On a much lighter note, these are the background premises of our MFSC “Calico Trade Shirt” this spring. From our collected archives of many dozens of early American calico swatches and garments, we have selected two that we freely called “Apache” and “Pueblo”.
Our shirting fabric base is an Indigo dyed 4.5 Oz fine all cotton broadcloth and we used a discharge print technique. These fabrics were exclusively milled and printed in Japan for this MFSC collection. The shirts are a European pull-over type, collar less with chin strap extension. We used rare and authentic 1920’s New Old Stock ox bone buttons we happily found, in limited quantities, buttons of Portuguese origin.
I am not a big fan of untucked shirts, as a personal preference, but those look also good that way, notably for our lady friends. I am, however, a huge fan of early indigo calico fabrics and finding an actual 1900’s surviving men’s shirt shares it’s odds with the discovery of a hen’s tooth, in a hay stack.
So, in or out, I’m now happy wearing mine.
Some folks might think that a “polka dot” shirt is not “manly” enough in 2012, but it sure was in 1912. And, in years to come, I wouldn’t be surprised seeing calico shirts as popular amongst discerning gents as blue work chambrays have become. I’m just sayin’
And now, the…
SPECS:
PATTERN: An original MFSC pattern, inspired by 1900′s~30′s pull-over shirting, with it’s origins in Europe before becoming a popular Old West garb feature.
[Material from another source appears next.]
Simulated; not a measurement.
{"formula": "C11H9AuCl3N", "space_group": "P-1", "property": "band gap", "method": {"name": "HSE06, without phonons or spin–orbit coupling, but for the values that name the coupling", "program": "dft", "known_error": ""}, "notes": ["The change that spin–orbit coupling makes to the gap is from HSE06 made self-consistent with it.", "Coordinates of k are in the reciprocal axes of the conventional cell."], "values": {"band_gap_eV": 2.62, "gap_type": "direct", "valence_top_at": "zone-boundary point k = (0, 0.5, 0.5)", "conduction_bottom_at": "zone-boundary point k = (0, 0.5, 0.5)", "least_direct_gap_eV": 2.62, "band_gap_with_spin_orbit_eV": 2.67, "least_direct_gap_with_spin_orbit_eV": 2.67}, "structure": {"cell": {"a": 7.923, "b": 9.186, "c": 9.906, "alpha": 65.62, "beta": 82.87, "gamma": 68.61}, "sites": [["N", "2i", 0.0448, 0.3247, 0.2856], ["H", "2i", -0.0006, 0.7123, 0.2578], ["H", "2i", 0.1892, 0.5223, 0.9665], ["H", "2i", 0.2736, 0.1075, 0.3489], ["H", "2i", 0.3209, 0.5578, 0.3494], ["H", "2i", 0.2968, 0.2816, 0.6588], ["H", "2i", 0.2979, 0.8662, 0.015], ["H", "2i", 0.399, 0.9009, 0.2227], ["H", "2i", 0.464, 0.2498, 0.3888], ["H", "2i", 0.4967, 0.3471, 0.0772], ["Au", "2i", 0.101, 0.8228, 0.7051], ["C", "2i", 0.0363, 0.5075, 0.7424], ["C", "2i", 0.0638, 0.5777, 0.2815], ["C", "2i", 0.22, 0.2413, 0.3292], ["C", "2i", 0.2232, 0.4155, 0.8029], ["C", "2i", 0.2435, 0.4919, 0.3303], ["C", "2i", 0.2812, 0.4346, 0.9206], ["C", "2i", 0.3238, 0.3217, 0.3521], ["C", "2i", 0.3406, 0.2952, 0.7509], ["C", "2i", 0.4312, 0.7868, 0.0667], ["C", "2i", 0.4535, 0.334, 0.9845], ["C", "2i", 0.4884, 0.8059, 0.1836], ["Cl", "2i", 0.0403, 0.1385, 0.0898], ["Cl", "2i", 0.232, 0.7878, 0.4941], ["Cl", "2i", 0.2617, 0.9903, 0.6904]], "relaxed_in": "r²SCAN+rVV10", "starting_structure": "a measured one from the Crystallography Open Database"}, "ground_state": {"method": "r²SCAN+rVV10", "program": "dft", "energy_above_hull_meV_per_atom": 211, "band_gap_eV": 1.86, "band_gap_with_spin_orbit_eV": 1.9, "magnetic_order": "none"}, "notes_on_the_results": {"notes": ["The valence bands are as high at a point near k = (0.13, 0.4, 0.57), to within 0.01 eV.", "The remaining notes are on the crystal's structure and ground state.", "Its volume ends 6% smaller than in the measured structure from which it began. The calculation leaves out thermal and zero-point expansion."]}, "run_times": {"this_property": ["HSE06 single point with band energies (50 atoms, 18 k-points, bands at 7 k-points): 25 s on 32 vCPUs (AMD EPYC).", "HSE06 single point with band energies (50 atoms, 8 k-points, bands at 2 k-points): 32 s on 16 vCPUs (Intel Xeon).", "HSE06+SOC single point with band energies (50 atoms, 8 k-points, bands at 2 k-points): 87 s on 32 vCPUs (AMD EPYC).", "Together these used 68 vCPU-minutes."]}}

FABRIC: 100% Cotton broadcloth, 4.5 Oz., dark Indigo dyed and discharge printed. Milled, dyed and printed in Japan. Two options: “Apache” calico print (tiny sun looking prints) and “pueblo” calico print (reminiscent of pueblos architecture)
This is NOT a cheap navy blue print on a white fabric. By the time a Trade Shirt reaches us, many people have been involved in its making, none of them residing in China:
* Our natural broadcloth was dipped many times in an indigo vat to reach the desired shade of dark indigo.
* A special paste wasapplied to the dyed fabric with a screen of the Apache or pueblo print.
* The discharge process is finalized by way of steaming, the paste ‘bleaches out’ the fabric. The face of the fabric looks different than the inside because of the inconsistency of the ’bleed through’ effect.
* Then the shirts go to the long and tedious cut/sew production period…
* After some airborne time, we get them delivered here, caught red handed killing time playing Nintendo (I actually mispelled this last word originaly, Nitendo…)
DETAILS:
* Early homesteader, reminiscent of early non-traditional Indian Native style/silhouette
* Stand collar with chin strap
* Back panel and cuffs shearing.
* Real 1920’s ox bone NOS buttons.
* Button placket facing with contrast white all cotton muslin fabric.
* Original rayon woven MFSC labeling on bottom of the button placket, reminiscent of early European Henley type undershirt label placement.
* Flat felled chain-stitch seams and single needle machine construction.
* Side gussets, European construction.
* 100% cotton ivory color high count stitching.